The agreement underscores the progress that Twitter Chief Executive Officer Dick Costolo is making in getting tweets seen by more non-users and generating more advertising revenue from a larger audience. Twitter, which also provides data to Microsoft Corp.’s Bing search service and Yahoo! Inc., is aiming to draw more people to its site as user growth slows. Twitter this week announced deals to show advertising in Flipboard Inc.’s mobile application and with Yahoo Japan Corp
Twitter, which reports quarterly earnings Thursday, rose 3.3 percent to $42.05 at 11:05 a.m. in New York. Through yesterday’s close, the stock had advanced 14 percent this year. Google rose less than 1 percent to $526.60.
Engineers from Twitter and Google are already working on the arrangement, said the people, who asked not to be identified because the deal isn’t public. The two companies had a similar deal from 2009 to 2011. Ali Rowghani, Twitter’s former chief operating officer, had been against renewing the agreement to keep more control over Twitter’s content and it lapsed, the people said.
The renewed relationship benefits both companies, said Doug Anmuth, an analyst at JPMorgan, in a note to investors.
The deal means “more opportunities for Twitter to convert, and possibly monetize, logged-out users,” he said. It will also increase the frequency that people with Twitter accounts check the site, he added.
“For Google, we believe search results will be enhanced by access to real-time tweets and a much broader amount of content,” Anmuth wrote.

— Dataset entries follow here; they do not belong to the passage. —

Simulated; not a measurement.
{"property": "energy of a planar fault", "host": "InSb", "host_structure": "zinc-blende", "fault": "antiphase boundary on (1 1 0)", "condition": "−3% of normal strain", "series": ["The antiphase boundary on (1 1 0) in zinc-blende InSb, by normal strain"], "definition": "The energy is the excess over the perfect crystal, for each unit of the fault's area. The two elements change places across the boundary, so that as built like atoms bond, as many of each. As it relaxed, its two sides moved 0.4 Å sideways from the ideal structure's. The strain lies along the normal, with the plane's lattice held, and the crystal free to shear. Every functional's energy is at r²SCAN's constant normal stress, and counts the work done against that, which is most of the strain's effect, so their agreement on it says little.", "method": "r²SCAN, with plane waves and PAW, in a periodic cell of 52 atoms with no vacuum, and two boundaries in its 59 Å. Its structure was searched for in the unstrained neutral crystal. The learned potential PET-MAD relaxed 4 shaken starts, and 4 in cells doubled in the plane. r²SCAN relaxed the ideal structure, the potential's lowest and a shake of the best, with the atoms and the cell's third vector free. No atom was added or removed. The best was then shaken and relaxed again with the normal strain, so a quite different form that this favours would be missed. The plane waves faded out smoothly about a cutoff of 360 eV, with Gaussian smearing of 0.01 eV, and energies are taken to zero width. It was relaxed on 6×4×1 k-points, and its energy is on 10×7×1. The DFT code's search for lower electronic states ran on each final structure, and included magnetic ones. HSE06, PBEsol and LDA repeated it as single points on r²SCAN's structures, at 300, 300 and 300 eV. The structures were scaled by 0.995 for PBEsol and 0.984 for LDA, which brings the pure host to that functional's own volume. HSE06 took the coarser mesh, and its energies add r²SCAN's change from that to the finer one. TASK gave band edges alone. There is no spin–orbit coupling, and no vibration or temperature. Neighbours are listed out to 3.46 Å, or to 1.22 times the nearest one's distance if that is more.", "known_errors": "Boundaries of this sort haven't been checked against measurements. Cells half as long again moved 14 faults' energies by 1.2 mJ/m² (0.5%) on average, and at most by 9 (2.5%). A search with about three times the starts changed none of 19 boundaries drawn at random. The effect of strain or of carriers hasn't been checked against measurements.", "doubts": ["Some of these results are doubtful; see the notes after them."], "fault_energy_mJ_per_m2": {"r2SCAN": 232, "HSE06": 236, "PBEsol": 195, "LDA": 201}, "agreement": "The methods agree on the sign. They span 41, or 19% of their mean size.", "band_edges": {"about": "These are one-electron levels of the repeated cell, with no exciton. Each shift is from the perfect crystal's edge, aligned by the atoms' potentials midway between faults, and a narrowing over the gap means that the bands overlap. r²SCAN looked for the edges at the crystal's valleys and along lines of the plane's zone, and the other functionals took its best k-points, which are in the cell's first two reciprocal vectors. A share is a level's within 4 Å of a fault's middle, where 31% of the atoms lie. A level that the fault binds weakly or repels depends on the faults' spacing. A shift away from the gap comes from the repetition, and a lone fault has none. Against 12 measured falls of an exciton's energy at stacking faults, HSE06's narrowing had a median error of 23% (0.03 eV). It was within 15% for six of seven faults in 4H-SiC and 78% too large for the (4,1) fault, and 31 to 52% too small in GaN, ZnO and GaAs. Other boundaries' levels weren't checked. Cells half as long again moved five narrowings by 0.02 eV (14%) on average, and more than doubled 3C-SiC's, which is polar.", "HSE06": {"perfect_gap_eV": 0.289, "narrowing_eV": 0.176, "last_filled_level": {"shift_eV": 0.183, "share_near_a_fault": 0.4, "k_in_the_plane": [0.0, 0.0]}, "first_empty_level": {"shift_eV": 0.007, "share_near_a_fault": 0.29, "k_in_the_plane": [0.0, 0.0]}}, "r2SCAN": {"perfect_gap_eV": 0.064, "narrowing_eV": 0.062, "last_filled_level": {"shift_eV": 0.171, "share_near_a_fault": 0.39, "k_in_the_plane": [0.025, 0.0]}, "first_empty_level": {"shift_eV": 0.109, "share_near_a_fault": 0.39, "k_in_the_plane": [0.0, 0.0]}}, "TASK": {"perfect_gap_eV": 0.425, "narrowing_eV": 0.219, "last_filled_level": {"shift_eV": 0.215, "share_near_a_fault": 0.41, "k_in_the_plane": [0.0, 0.0]}, "first_empty_level": {"shift_eV": -0.004, "share_near_a_fault": 0.29, "k_in_the_plane": [0.0, 0.0]}}, "agreement_on_the_narrowing": "The methods agree on the sign. They span 0.157, or 103% of their mean size."}, "at_the_fault_r2SCAN": {"energy_for_each_cell_of_the_plane_meV": 440.1, "area_of_that_cell_ang2": 30.39, "on_the_coarser_mesh_mJ_per_m2": 230, "expansion_along_the_normal_ang": 0.026, "nearest_inequivalent_atoms": [{"element": "Sb", "height_ang": -3.4, "neighbours_ang": "1 In at 2.796, 1 In at 2.809, 2 In at 2.814", "bader_charge_e": -0.54}, {"element": "In", "height_ang": -3.38, "neighbours_ang": "3 Sb at 2.813, 1 Sb at 2.831", "bader_charge_e": 0.53}, {"element": "Sb", "height_ang": -1.19, "neighbours_ang": "1 Sb at 2.808, 1 In at 2.831, 2 In at 2.842", "bader_charge_e": -0.36}, {"element": "In", "height_ang": -1.04, "neighbours_ang": "1 In at 2.749, 1 Sb at 2.809, 2 Sb at 2.842", "bader_charge_e": 0.38}]}, "perfect_crystal_r2SCAN": {"space_group": "F-43m (216)", "unstrained_cell_to_which_the_indices_refer": {"a_ang": 6.555, "b_ang": 6.555, "c_ang": 6.555, "alpha": 90.0, "beta": 90.0, "gamma": 90.0}, "bulk_modulus_at_fixed_shape_and_sites_GPa": 43, "unstrained_gap_eV": 0.03, "stress_xx_yy_zz_GPa_tension_positive": [-0.7, -1.1, -2.5], "atoms": [{"element": "In", "neighbours_ang": "2 Sb at 2.802, 2 Sb at 2.819", "bader_charge_e": 0.54}, {"element": "Sb", "neighbours_ang": "2 In at 2.802, 2 In at 2.819", "bader_charge_e": -0.54}]}, "structure_r2SCAN": {"space_group": "Pmma (51)", "cell_ang": [[4.635, 0.0, 0.0], [0.0, 6.555, 0.0], [0.0, 0.0, 58.503]], "atoms_ang": ["In 2.317 3.473 1.107", "Sb -0.001 5.076 1.098", "In -0.001 0.198 3.340", "Sb 2.317 1.802 3.359", "In 2.317 3.473 5.614", "Sb -0.001 5.076 5.583", "In -0.001 0.202 7.818", "Sb 2.317 1.804 7.871", "In 2.317 3.513 10.104", "Sb -0.001 5.109 10.076", "In -0.001 0.075 12.437", "Sb 2.317 1.714 12.290", "Sb 2.317 3.202 14.671", "In -0.001 4.841 14.523", "Sb -0.001 -0.192 16.884", "In 2.317 1.403 16.857", "Sb 2.317 3.112 19.089", "In -0.001 4.714 19.142", "Sb -0.001 -0.160 21.377", "In 2.317 1.444 21.346", "Sb 2.317 3.115 23.601", "In -0.001 4.718 23.621", "Sb -0.001 -0.160 25.863", "In 2.317 1.443 25.853", "Sb 2.317 3.115 28.106", "In -0.001 4.719 28.106", "Sb -0.001 -0.160 30.349", "In 2.317 1.443 30.358", "Sb 2.317 3.115 32.611", "In -0.001 4.718 32.591", "Sb -0.001 -0.160 34.834", "In 2.317 1.444 34.866", "Sb 2.317 3.112 37.123", "In -0.001 4.714 37.070", "Sb -0.001 -0.192 39.328", "In 2.317 1.403 39.355", "Sb 2.317 3.202 41.541", "In -0.001 4.841 41.689", "In -0.001 0.075 43.775", "Sb 2.317 1.714 43.922", "In 2.317 3.513 46.108", "Sb -0.001 5.109 46.136", "In -0.001 0.202 48.394", "Sb 2.317 1.804 48.341", "In 2.317 3.473 50.598", "Sb -0.001 5.076 50.629", "In -0.001 0.198 52.872", "Sb 2.317 1.802 52.852", "In 2.317 3.473 55.105", "Sb -0.001 5.076 55.114", "In -0.001 0.198 57.358", "Sb 2.317 1.801 57.358"]}, "notes_on_the_results": {"doubts": ["In HSE06 the DFT code warned of gap_may_close. That is a numerical caution on a cell with little or no gap, and not a finding."]}, "run_times": ["r²SCAN relaxation of the perfect crystal, in the DFT code (2 atoms): 9 s on 8 vCPUs (AMD EPYC).", "a search of a boundary's structures on the learned potential PET-MAD (52 atoms): 71 s on 16 vCPUs (AMD EPYC).", "r²SCAN relaxation of a fault, with single points of it and of the perfect crystal, in the DFT code (52 atoms): 1,227 s on 16 vCPUs (Intel Xeon).", "r²SCAN relaxation of a fault under its strain or carriers, with single points of it and of the perfect crystal, in the DFT code (52 atoms): 494 s on 16 vCPUs (AMD EPYC).", "HSE06 single points on r²SCAN's structures, in the DFT code (52 atoms): 753 s on 16 vCPUs (AMD EPYC).", "PBEsol search for the perfect crystal's volume, in the DFT code (2 atoms): 16 s on 8 vCPUs (Intel Xeon).", "PBEsol single points on r²SCAN's structures, in the DFT code (52 atoms): 136 s on 16 vCPUs (AMD EPYC).", "LDA search for the perfect crystal's volume, in the DFT code (2 atoms): 14 s on 8 vCPUs (Intel Xeon).", "LDA single points on r²SCAN's structures, in the DFT code (52 atoms): 337 s on 16 vCPUs (Intel Xeon).", "TASK single points on r²SCAN's structures, in the DFT code (52 atoms): 649 s on 16 vCPUs (Intel Xeon)."]}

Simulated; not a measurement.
{"formula": "Hf2CrAl3", "space_group": "P6_3/mmc", "property": "electric field gradients and quadrupole couplings", "method": {"name": "r²SCAN", "program": "dft", "known_error": "In our tests on 74 crystals, none a known magnet or with a U, 83 quadrupole couplings lay typically 10% from the measured ones, but small ones can be far off, and in four salts with nearly degenerate d orbitals Fe's Mössbauer splittings were mostly 1.6 to 3 times too large."}, "notes": ["The gradients are for atoms at rest. Vzz is the tensor's principal value of largest size. A coupling is the size of eQVzz/h, for the isotope's tabulated quadrupole moment Q (Stone, IAEA, INDC(NDS)-0833, 2021).", "Spin–orbit coupling is left out, which can move the gradients at and beside Hf. In our tests it moved some heavy elements' by next to nothing, and Bi's in Bi₂Se₃ by over half.", "The gradients are those of the magnetic state, whose order, uneven filling of the orbitals or slight distortion can give a site a gradient or an asymmetry that the structure's symmetry forbids. Where it makes a site's atoms differ, the largest is given. An NQR line leaves out the hyperfine field of that order, which would split it.", "The remaining notes are on the crystal's structure and ground state.", "r²SCAN can give a metal moments that are too large, or that the real one lacks, and can choose the wrong order."], "caution": "Some of these results are doubtful; see the notes after them.", "structure": {"cell": {"a": 5.285, "c": 8.513}, "sites": [["Hf", "4f", "1/3", "2/3", 0.0553], ["Cr", "2a", 0, 0, 0], ["Al", "6h", 0.8305, 0.661, 0.25]], "relaxed_in": "r²SCAN", "starting_structure": "a calculated one from the Alexandria database"}, "values": {"sites": {"Hf": {"Vzz_1e21_V_per_m2": 2.87, "asymmetry": 0.0, "isotope": "177Hf", "quadrupole_coupling_size_MHz": 234, "highest_NQR_line_MHz": 50.1}, "Cr": {"Vzz_1e21_V_per_m2": 2.72, "asymmetry": 0.0, "isotope": "53Cr", "quadrupole_coupling_size_MHz": 9.88, "highest_NQR_line_MHz": 4.94}, "Al": {"Vzz_1e21_V_per_m2": -1.54, "asymmetry": 0.32, "Vzz_axis": "along c", "isotope": "27Al", "quadrupole_coupling_size_MHz": 5.46, "highest_NQR_line_MHz": 1.61}}}, "ground_state": {"method": "r²SCAN", "program": "dft", "energy_above_hull_meV_per_atom": 0, "magnetic_order": "ferromagnetic"}, "notes_on_the_results": {"notes": ["By Löwdin's projections, Al's p orbital along the axis of Vzz holds 0.96 electrons, and the two across it 0.77 each on average. These counts move charge from anions to cations, so they compare only between sites with like neighbours, and to about 0.03 electron. In our tests an imbalance of under 0.2 electron followed the gradient poorly.", "At Hf and Cr, a coarser mesh of k-points may change the gradient by up to a quarter, or by 0.04 × 10²¹ V/m² where it is small."]}, "run_times": {"this_property": ["r²SCAN single point with electric field gradients, 2 runs (12 atoms, spin-polarised): 20 s (600 k-points) and 34 s (1,152 k-points) on 16 vCPUs (AMD EPYC).", "r²SCAN single point (12 atoms, 864 k-points, spin-polarised): 29 s on 16 vCPUs (AMD EPYC).", "Together these used 22 vCPU-minutes."]}}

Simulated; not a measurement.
{"formula": "CuCdCl4·4H2O", "space_group": "P-1", "property": "lattice thermal conductivity", "of": {"temperature_K": 300}, "method": {"name": "the phonons' Boltzmann equation with three-phonon, four-phonon and isotope scattering but none by spins, and wave-like tunnelling between branches, on forces from r²SCAN+rVV10", "program": "The DFT code, phono3py 4.13 and FourPhonon 1.3, with our own scripts for the force constants", "known_error": "In our tests near 300 K, some in PBEsol, crystals that were too anharmonic for this method or had imaginary modes came out at 0.3 to 4 times the measured value."}, "notes": ["The forces are those of the antiferromagnetic state that was calculated, at 0 K. Heat that the spins carry is left out, and so is their scattering of phonons. That scattering would lower the lattice's part, above all where the spins are disordered. In our test at 300 K, MnF₂, MnO and MnTe, and NiO and Fe₂O₃ with a U, came out at 0.7 to 1.4 times their measured conductivities, but Cr₂O₃ at 3.4 times.", "An element's sites are numbered in the order in which the structure lists them.", "Wavevectors q are in the reciprocal axes of the conventional cell.", "The remaining notes are on the crystal's structure and ground state.", "Without a U, the gap in r²SCAN+rVV10 of a compound with moments on an open d shell can be several times too narrow.", "r²SCAN+rVV10 can choose the wrong magnetic order, or give one to a crystal that really has none."], "caution": "Some of these results are doubtful; see the notes after them.", "values": {"conductivity_W_per_m_K": null}, "structure": {"cell": {"a": 3.864, "b": 6.946, "c": 8.583, "alpha": 87.95, "beta": 83.01, "gamma": 74.74}, "sites": [["Cu", "1a", 0, 0, 0], ["Cd", "1f", 0.5, 0, 0.5], ["O", "2i", 0.1288, 0.7186, 0.9551], ["O", "2i", 0.2679, 0.494, 0.2092], ["H", "2i", 0.1098, 0.4097, 0.2459], ["H", "2i", 0.1531, 0.6399, 0.0541], ["H", "2i", 0.3542, 0.6634, 0.8853], ["H", "2i", 0.278, 0.5694, 0.3016], ["Cl", "2i", 0.1277, 0.737, 0.53], ["Cl", "2i", 0.4345, 0.0595, 0.8063]], "relaxed_in": "r²SCAN+rVV10", "starting_structure": "a measured one from the Crystallography Open Database"}, "ground_state": {"method": "r²SCAN+rVV10", "program": "dft", "energy_above_hull_meV_per_atom": 0, "magnetic_order": "antiferromagnetic", "kind_of_order_is_decided_in_this_method": false}, "notes_on_the_results": {"notes": ["The conductivity isn't settled, since at 300 K the calculated widths of its phonons are on average 71.9% of their frequencies, counting none as over 100%, and we trust this perturbation theory only up to 8%. Without four-phonon scattering, whose calculated rates are unsure once they are so high, the mean width would be 9.9%. The fitted force constants give no imaginary phonon.", "Much of the heat would pass by tunnelling between modes, which this method overestimates in a crystal of weakly bound layers, chains or molecules. The solution itself came to 1.55 W/(m K), as a mean over directions. That and the figures below may be far off, and count as no values. In our tests, crystals that were too anharmonic mostly came out at 0.4 to 0.9 times their measured conductivities, but CuI at 4 times. The force constants were fitted to the forces in 70 randomly displaced supercells, with Born charges found by perturbation theory with PBEsol+U, on the crystal as relaxed in that, with a U of 7 eV on Cu.", "By direction, the solution came to 1.51 W/(m K) along a, 1.98 along b and 1.57 along c, and its principal values are 0.59, 1.68 and 2.38. The lowest lies 38° from the normal to b and c. The lowest isn't settled, since much of it is tunnelling between modes, which this method overestimates across weakly bound layers or chains.", "The heat capacity is 2.08 MJ/(m³ K). In displacements as large as classical thermal motion's, the cubic forces are 21% of the harmonic ones. The strongest bonds set that figure, which says little of a loosely held atom. Over all the modes, most of which carry little heat, the phonons' widths are on average 71.9% of their frequencies, and would be 9.9% without four-phonon scattering. Four-phonon collisions make 80% of the scattering of those that carry the heat.", "Half of the heat is carried by phonons below 38 cm⁻¹, and nine tenths below 132, in a spectrum that reaches 3682 and whose widest gap runs from 1697 to 3158. Half is carried by free paths of over 1.7 nm, in modes that hold 0.58% of the heat capacity. Half is carried by phonons that are faster than 1.8 km/s, and half by those that live longer than 0.89 ps. These medians follow whichever modes still carry the heat, so more scattering can raise them.", "By frequency, in steps of 20 cm⁻¹ from zero, the shares of the heat are 16, 38, 17, 9, 6, 3, 2, 2, 1 and 2%, with 4% above 200. By branch, counted from the lowest at each wavevector, the first 6 carry 15, 29, 26, 3, 6 and 4%, and the other 48 together 17%.", "These are the 8 modes with the largest shares of the heat on this mesh of 385 wavevectors, each with its number of equivalent wavevectors, its frequency, speed and lifetime, and their joint share: branch 3 at q = (0, 0, 1/5), ×2, 33 cm⁻¹, 4.2 km/s, 2.4 ps, 7.7%; branch 2 at q = (1/11, 0, 0), ×2, 18 cm⁻¹, 2.2 km/s, 5.5 ps, 4.7%; branch 3 at q = (1/11, 0, 0), ×2, 32 cm⁻¹, 3.9 km/s, 1.4 ps, 3.8%; branch 3 at q = (1/11, 0, 1/5), ×2, 38 cm⁻¹, 3.2 km/s, 2.2 ps, 3.8%; branch 1 at q = (1/11, 1/7, 0), ×2, 16 cm⁻¹, 1.7 km/s, 5.8 ps, 2.8%; branch 3 at q = (0, 1/7, 0), ×2, 25 cm⁻¹, 3.3 km/s, 1.6 ps, 2.8%; branch 1 at q = (1/11, 0, 0), ×2, 15 cm⁻¹, 1.9 km/s, 2.5 ps, 1.7%; branch 2 at q = (1/11, 1/7, 1/5), ×2, 22 cm⁻¹, 1.8 km/s, 3.4 ps, 1.6%. The modes nearest Γ also stand for the longer waves that the mesh misses, so their shares, and those of the lowest frequencies, depend on the mesh. The four-phonon rates are sampled at random, so the lifetime and share of a mode that is scattered mostly that way can be far off.", "It would be 43% higher without four-phonon scattering, the same with one isotope of each element, and the same by relaxation times. Tunnelling between modes gives 93% of it, or 1.5 W/(m K), which is left out of the shares of the heat above. In grains of 100 nm, whose walls scatter every phonon, it is 1.55 W/(m K), or 100% as much. That includes 1.5 W/(m K) of tunnelling, which was calculated again with the walls' scattering added to the modes' widths. Of the heat in those grains, tunnelling aside, half is carried below 38 cm⁻¹ and nine tenths below 134, and the lowest three branches carry 69%. Tunnelling isn't calculated again for the mean values without four-phonon scattering and with one isotope of each element, but is held at 1.5 W/(m K).", "By the fitted force constants, the lowest optical mode at Γ is 51 cm⁻¹, moving the atoms mostly along a, with 39% of its kinetic energy on Cd, 29% on Cu, 20% on Cl (12% on Cl1) and 11% on O; and the lowest mode of the waves that double the cell, at q = (0, 1/2, 0), is 32 cm⁻¹, with 36% of its kinetic energy on Cd, 31% on Cl (17% on Cl2 and 14% on Cl1), 17% on Cu and 14% on O. Under 40 cm⁻¹ the fit can be off by tens of cm⁻¹, and can hide a weak instability. A mode can be low because its atoms are heavy, so these shares needn't show which atom is held most loosely.", "At 300 K its phonons are strongly damped. Heat then also shifts their frequencies, which is left out, and can change the value by a third or more. The widths and the four-phonon share may be too high, and the conductivity too low, since the crystal has stiff bonds, with phonons up to 3682 cm⁻¹, and where such bonds swing, as in a molecular ion, this method can overstate four-phonon scattering. Hydrogen's zero-point motion is large, and its effect on the force constants is left out. In our test, r²SCAN gave LiH 1.5 times its measured conductivity, and NaH 3 times a pressed pellet's.", "A separate calculation of its harmonic spectrum, by frozen waves, found no imaginary mode at its own wavevectors.", "The remaining notes are on the crystal's structure and ground state.", "The magnetic order is undecided, since the lowest states are too close to rank with confidence.", "The gap depends on the order: in r²SCAN+rVV10 and on the same k-points, another state, with a net moment of 1.0 μB per formula unit, has a gap that is 0.07 eV narrower."]}, "run_times": {"this_property": ["Drawing of randomly displaced supercells: 3 s on 4 vCPUs (AMD EPYC).", "r²SCAN+rVV10 single point, 74 runs (spin-polarised): from 23 s (108 atoms, 5 k-points) to 2.9 min (180 atoms, 18 k-points) on 16 vCPUs, summing to 65 min.", "PBEsol+U single point, 2 runs (36 atoms, 24 k-points, spin-polarised): 10 s each on 16 vCPUs (AMD EPYC).", "PBEsol+U search for the lowest filling of the orbitals (36 atoms, 8 k-points, spin-polarised, light settings): 31 s on 4 vCPUs (AMD EPYC).", "PBEsol+U relaxation, 2 runs (36 atoms, spin-polarised): 36 s (24 k-points, 12 steps) and 38 s (108 k-points, 2 steps) on 16 vCPUs (AMD EPYC).", "PBEsol+U single point with band energies, 2 runs (36 atoms, 108 k-points, spin-polarised): 43 s (bands at 82 k-points) and 53 s (bands at 111 k-points) on 16 vCPUs (AMD EPYC).", "PBEsol+U DFPT permittivity and Born charges with their ground state (36 atoms, 64 k-points, further k-points of its own for the field's response, spin-polarised): 72 s on 16 vCPUs (AMD EPYC).", "phono3py and FourPhonon, phonon Boltzmann transport with three-phonon scattering and randomly sampled four-phonon processes, after a fit of force constants to given forces (18 atoms, 385 three-phonon q-points): 16 min on 16 vCPUs (AMD EPYC).", "Together these used 23 vCPU-hours."]}}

Will Stickney, a spokesman for San Francisco-based Twitter, declined to comment. Jason Freidenfelds, a spokesman for Mountain View, California-based Google, didn’t respond to a message seeking comment.
There’s no advertising revenue involved in the deal between Twitter and Google, one of the people said. That suggests Twitter will receive data-licensing revenue, which was $41 million in the third quarter, up from $16 million a year earlier.
Anthony Noto, Twitter’s chief financial officer, said at the company’s analyst meeting in November that it had been working to make tweets easier to find through search engines, and that negotiating with search providers could be a “unique opportunity” to distribute tweets to more people.